WHAT YOU SHOULD DO: Take the records below from their first line to the line with "of formation 0.23", and restate those lines word for word.

Items listed in a dataset

################

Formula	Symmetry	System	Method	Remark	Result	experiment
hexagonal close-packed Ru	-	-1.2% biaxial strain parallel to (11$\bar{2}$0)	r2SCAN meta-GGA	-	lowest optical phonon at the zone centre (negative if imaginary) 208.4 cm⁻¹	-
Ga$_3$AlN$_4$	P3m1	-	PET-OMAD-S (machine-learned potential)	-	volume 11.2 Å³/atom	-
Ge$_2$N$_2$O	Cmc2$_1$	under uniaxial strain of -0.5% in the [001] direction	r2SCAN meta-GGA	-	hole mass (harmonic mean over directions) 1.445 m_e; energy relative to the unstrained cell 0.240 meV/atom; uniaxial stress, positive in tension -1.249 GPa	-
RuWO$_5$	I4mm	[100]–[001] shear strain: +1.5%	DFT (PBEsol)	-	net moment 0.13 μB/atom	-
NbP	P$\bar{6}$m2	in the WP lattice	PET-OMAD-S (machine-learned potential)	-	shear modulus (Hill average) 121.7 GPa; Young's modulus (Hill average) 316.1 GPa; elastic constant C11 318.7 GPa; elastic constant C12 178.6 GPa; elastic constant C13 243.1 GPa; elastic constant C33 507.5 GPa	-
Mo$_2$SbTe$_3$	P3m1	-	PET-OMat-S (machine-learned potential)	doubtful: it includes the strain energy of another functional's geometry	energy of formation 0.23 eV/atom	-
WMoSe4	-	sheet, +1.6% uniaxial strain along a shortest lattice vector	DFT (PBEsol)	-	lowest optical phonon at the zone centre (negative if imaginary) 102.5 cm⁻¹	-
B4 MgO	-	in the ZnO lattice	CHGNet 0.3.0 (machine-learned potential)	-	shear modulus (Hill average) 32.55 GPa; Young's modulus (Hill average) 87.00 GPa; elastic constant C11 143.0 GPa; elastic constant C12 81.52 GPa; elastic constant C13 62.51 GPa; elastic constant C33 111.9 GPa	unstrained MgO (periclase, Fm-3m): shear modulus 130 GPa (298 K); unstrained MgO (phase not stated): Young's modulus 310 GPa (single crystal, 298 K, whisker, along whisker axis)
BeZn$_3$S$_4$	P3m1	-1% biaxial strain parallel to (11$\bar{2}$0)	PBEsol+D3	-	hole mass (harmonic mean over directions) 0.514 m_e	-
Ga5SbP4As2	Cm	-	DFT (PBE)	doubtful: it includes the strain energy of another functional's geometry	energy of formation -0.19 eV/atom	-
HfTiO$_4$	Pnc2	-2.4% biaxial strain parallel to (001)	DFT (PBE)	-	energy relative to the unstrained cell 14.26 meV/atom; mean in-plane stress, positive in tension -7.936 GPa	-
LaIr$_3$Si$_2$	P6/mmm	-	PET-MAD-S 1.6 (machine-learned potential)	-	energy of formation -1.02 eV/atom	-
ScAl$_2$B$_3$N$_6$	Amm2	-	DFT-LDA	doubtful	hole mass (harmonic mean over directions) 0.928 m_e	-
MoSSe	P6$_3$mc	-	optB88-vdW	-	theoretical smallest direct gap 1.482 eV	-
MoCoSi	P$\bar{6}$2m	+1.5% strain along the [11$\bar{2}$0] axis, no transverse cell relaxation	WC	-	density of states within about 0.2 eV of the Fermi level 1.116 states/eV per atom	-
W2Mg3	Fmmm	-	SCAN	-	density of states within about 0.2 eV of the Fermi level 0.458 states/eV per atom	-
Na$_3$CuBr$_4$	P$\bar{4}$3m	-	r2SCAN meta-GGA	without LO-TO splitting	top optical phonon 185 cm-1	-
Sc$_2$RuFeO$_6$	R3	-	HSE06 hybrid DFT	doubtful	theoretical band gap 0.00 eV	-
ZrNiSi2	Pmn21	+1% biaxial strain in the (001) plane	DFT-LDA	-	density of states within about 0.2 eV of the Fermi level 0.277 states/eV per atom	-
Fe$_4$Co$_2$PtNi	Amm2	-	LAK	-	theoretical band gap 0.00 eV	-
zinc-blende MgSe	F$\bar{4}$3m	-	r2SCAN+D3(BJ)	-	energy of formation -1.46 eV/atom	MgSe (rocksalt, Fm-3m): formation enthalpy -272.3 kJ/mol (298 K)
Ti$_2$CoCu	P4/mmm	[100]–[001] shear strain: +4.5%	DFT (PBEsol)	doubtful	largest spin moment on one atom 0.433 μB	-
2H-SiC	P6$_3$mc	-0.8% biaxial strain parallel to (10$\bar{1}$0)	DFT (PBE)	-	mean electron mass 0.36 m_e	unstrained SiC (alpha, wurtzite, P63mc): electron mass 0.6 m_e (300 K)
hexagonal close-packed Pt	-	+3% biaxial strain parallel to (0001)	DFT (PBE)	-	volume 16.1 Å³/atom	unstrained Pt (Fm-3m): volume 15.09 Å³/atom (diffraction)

################

SOLUTION TO THIS PROBLEM:
Formula	Symmetry	System	Method	Remark	Result	experiment
hexagonal close-packed Ru	-	-1.2% biaxial strain parallel to (11$\bar{2}$0)	r2SCAN meta-GGA	-	lowest optical phonon at the zone centre (negative if imaginary) 208.4 cm⁻¹	-
Ga$_3$AlN$_4$	P3m1	-	PET-OMAD-S (machine-learned potential)	-	volume 11.2 Å³/atom	-
Ge$_2$N$_2$O	Cmc2$_1$	under uniaxial strain of -0.5% in the [001] direction	r2SCAN meta-GGA	-	hole mass (harmonic mean over directions) 1.445 m_e; energy relative to the unstrained cell 0.240 meV/atom; uniaxial stress, positive in tension -1.249 GPa	-
RuWO$_5$	I4mm	[100]–[001] shear strain: +1.5%	DFT (PBEsol)	-	net moment 0.13 μB/atom	-
NbP	P$\bar{6}$m2	in the WP lattice	PET-OMAD-S (machine-learned potential)	-	shear modulus (Hill average) 121.7 GPa; Young's modulus (Hill average) 316.1 GPa; elastic constant C11 318.7 GPa; elastic constant C12 178.6 GPa; elastic constant C13 243.1 GPa; elastic constant C33 507.5 GPa	-
Mo$_2$SbTe$_3$	P3m1	-	PET-OMat-S (machine-learned potential)	doubtful: it includes the strain energy of another functional's geometry	energy of formation 0.23 eV/atom	-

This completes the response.